Robins leaned into explanation #3:
"Beginning of the NFL season, we had high handle growth for a few weeks in the October time frame. Then as we were doing better [on outcomes] and as we were more efficient on promo, we started seeing more revenue growth... Outside of NFL, we're still up double digits right now on handle growth."
January data supports this: Parlay mix up 300bps YoY, sportsbook handle up 4% YoY despite two consecutive months of customer-friendly outcomes (which suppress handle as casual bettors win and stop betting).

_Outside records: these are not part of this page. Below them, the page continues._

Computed values

We ran HSE06 on AcCN₂Cl (P2₁/m) and found that its theoretical band gap is 5.05 eV.

We ran r2SCAN+rVV10 on a (210)-oriented surface of hafnium manganese arsenide HfMnAs (Pnma) and found that its work function Φ is 4.09 eV.

When the (111) surface of Na2SrI4 (Cmmm) is calculated with r2SCAN+rVV10, the surface energy γ is 0.27 J/m^2.

We ran r2SCAN+rVV10 on the copper zinc indium selenide CuZn₂InSe₄ (I4̄) and found that its heat of formation is -0.68 eV per atom.

We ran DD-RSH-CAM with spin-orbit coupling on Zr2TiO6 (P42/mnm) and found that its theoretical Eg^dir − Eg (DD-RSH-CAM) is 0.05 eV.

We ran r2SCAN+rVV10 on the magnesium zinc oxide MgZnO₂ (R3̄m) and found that its compression modulus is 183 GPa.

When AlZnON (Pmc2₁) is calculated with r²SCAN, the self-trapped hole (STH) level above Ev is 0.70 eV and the self-trapped hole (STH) binding energy is 0.11 eV.

When Zn₃Sb₂O₈ (C2/c) is calculated with r²SCAN, the net magnetization is 0.00 μB per atom.

When the hafnium gallium antimonide Hf₆GaSb₂ (P6̄2m) is calculated with r²SCAN, the D_calc is 12.15 g cm⁻³, the decomposition energy (negative if stable) is -29 meV atom⁻¹, the crystal binding energy relative to isolated atoms is 5.74 eV per atom and the D(EF) is 0.28 per eV per atom.

We ran r²SCAN on the silver cadmium indium sulfide AgCd₂InS₄ (Pmn2₁) and found that its theoretical direct gap Eg^dir is 1.25 eV.

We ran r2SCAN+rVV10 on the scandium niobium telluride ScNbTe₅ (P2₁/m) and found that its D_calc is 6.29 g cm⁻³, its decomposition energy (negative if stable) is 38 meV atom⁻¹, its crystal binding energy relative to isolated atoms is 4.10 eV per atom and its D(EF) is 0.20 per eV per atom.

We ran r²SCAN on intermetallic LaFe₃Al₂ (Cmmm) and found that its volume is 17.2 Å^3/atom.

We ran r2SCAN+rVV10 on interstitial Zn in Mg3CdSe4 (P-43m) and found that its binding energy of a single interstitial Zn atom is -2.51 eV, its insertion voltage V_ins (one Zn atom added) is -1.25 V, its relaxation volume of one Zn interstitial is 16.5 Å^3 and its M_tot(host cell + one Zn atom) − M_tot(host cell) is 0.00 μ_B.

When the bcc Cr(211) surface is calculated with r²SCAN, the surface energy γ is 2.94 J/m^2. In the lab, Cr (Im-3m) shows a mean surface energy of 2.3 J/m² (solid at melting point).

We ran r²SCAN on the barium rhodium boride BaRh₂B₂ (I4/mmm) and found that its D_calc is 6.92 g cm⁻³, its decomposition energy (negative if stable) is -44 meV atom⁻¹, its crystal binding energy relative to isolated atoms is 5.62 eV per atom and its D(EF) is 0.22 per eV per atom.

We ran r²SCAN on the intermetallic Y₃Mg₂Pd₃(101̄2) surface (P6₃/mcm) and found that its surface energy γ is 1.09 J/m^2.

We ran r²SCAN on the thallium thorium fluoride TlThF₅ (P2₁/c) and found that its total (electronic + ionic) dielectric constant ε0 for screening of a point charge is 17.6.

When a (010)-oriented surface of hafnium zirconium nitride HfZr₅N₃ (Cmmm) is calculated with r²SCAN, the surface energy γ is 2.21 J/m^2.

When Gd2HgO4 (C2/m) is calculated with r2SCAN+rVV10, the heat of formation is -2.87 eV per atom.

We ran HSE06 on the copper tungsten oxide Cu₂WO₄ (P1̄) and found that its theoretical direct gap Eg^dir is 2.68 eV, its bandgap calculated with spin–orbit coupling (SOC) is 2.58 eV, its D_calc is 6.52 g cm⁻³ and its decomposition energy (negative if stable) is 37 meV atom⁻¹. Measurements on Cu2WO4 (P1) find a band gap of 1.97 eV (powder, diffuse reflectance).

We ran r2SCAN+rVV10 on MgHfCl6 (P-31c) and found that its elastic shear modulus is 10 GPa and its Young's modulus E is 26 GPa.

The test: Q1-Q2 2026 non-NFL handle. If that starts decelerating, the structural bear case wins.
Probability-Weighted Valuation
Base assumptions:
- 2026 revenue: $6.8B (guide midpoint $6.7B + $100M conservative Predictions contribution)
- NRM: 7.5% (between historical 6.5% and recent 9%+, assuming partial mean reversion)
- Adj. EBITDA: $750M (midpoint of guide, reflecting conservative NRM and minimal Predictions)
- FCF: ≈$600M (assuming modest capex for Predictions buildout)
- Multiple: 11-13x EBITDA (sector range; FLUT trades ≈12x, DKNG historical trough ≈12x)
At 11x EBITDA: $8.25B enterprise value → $26/share (+20% from $21.76)
At 13x EBITDA: $9.75B enterprise value → $32/share (+47% from $21.76)
Bull scenario (P = 40%): NRM sustains 8.5%+, Predictions contributes $200M, multiple expands to 14x → $42/share (+93%)
Bear scenario (P = 35%): NRM reverts to 6.5%, Predictions shut down by regulatory action, multiple stays 10x → $18/share (-17%)
Base scenario (P = 25%): Assumptions above → $26-32/share (+20-47%)
Expected value: (0.40 × $42) + (0.25 × $29) + (0.35 × $18) = $30/share (+38%)
Market implied probability: At $21.76 and 10.6x P/E, market prices ≈15% chance of bull scenario playing out.
Edge: If actual P(NRM sustains 8%+) = 60% and P(Predictions $100M+) = 40%, edge is ≈5-15pp depending on correlation assumptions. Not a massive edge, but positive.
Regulatory Uncertainty: The Kalshi Risk
From Robins:
"The CFTC Chair recently directed agency staff to establish clear standards for event contracts to provide certainty for market participants."
This sounds positive. But "intend to defend in the courts" signals active litigation.
Kalshi lawsuit context: Kalshi is fighting for exclusive rights to certain event contracts. If Kalshi wins, DraftKings Predictions could be forced to exit categories that overlap or face injunctions.
CFTC regulation is evolving, not settled. Chair Summers is pro-predictions markets, but litigation outcomes are uncertain. If CFTC loses in court or is forced to narrow what's permissible, Predictions revenue could be zero permanently.
This is a binary catalyst risk. Either Predictions becomes a $200-500M revenue stream within years, or it gets shut down. The $6.7B guide assumes zero, so downside is protected, but upside depends entirely on regulatory resolution.
What Happens Next
March 2, 2026 — Virtual Investor Day. Management plans to unveil:
- Predictions strategy — Product roadmap, marketing approach, integration of Railbird acquisition (prediction markets exchange), launch of market-making division.
- Core business economics — "Share more details on the strength of our business model and sustainable advantages."
- Margin sustainability — Deeper disclosure on parlay mix, AI promo engine, LTV cohort economics.
If management delivers a credible path to $100M+ Predictions revenue and confirms 7.5-8% NRM is sustainable (not requiring 9%+ to hit guide), the stock is mispriced at 10.6x earnings.
Catalyst timeline: 15 days to Investor Day. Stock is oversold (RSI 16.6) and at 52-week lows. Risk/reward is constructive if you believe management sandbagged the guide and NRM holds at 7.5%+.
Sizing recommendation: 2-3% position given LR=2. This is a speculative setup with binary regulatory risk and unproven margin sustainability. Conviction is medium, not high. Size for surviving the bear scenario (-17% downside) while capturing upside if the thesis holds.
Falsification triggers: (1) Q1 2026 NRM reverts to 6%, (2) Non-NFL handle decelerates in Q1-Q2, (3) CFTC loses in court and Predictions is shut down, (4) Investor Day fails to deliver credible margin/Predictions roadmap.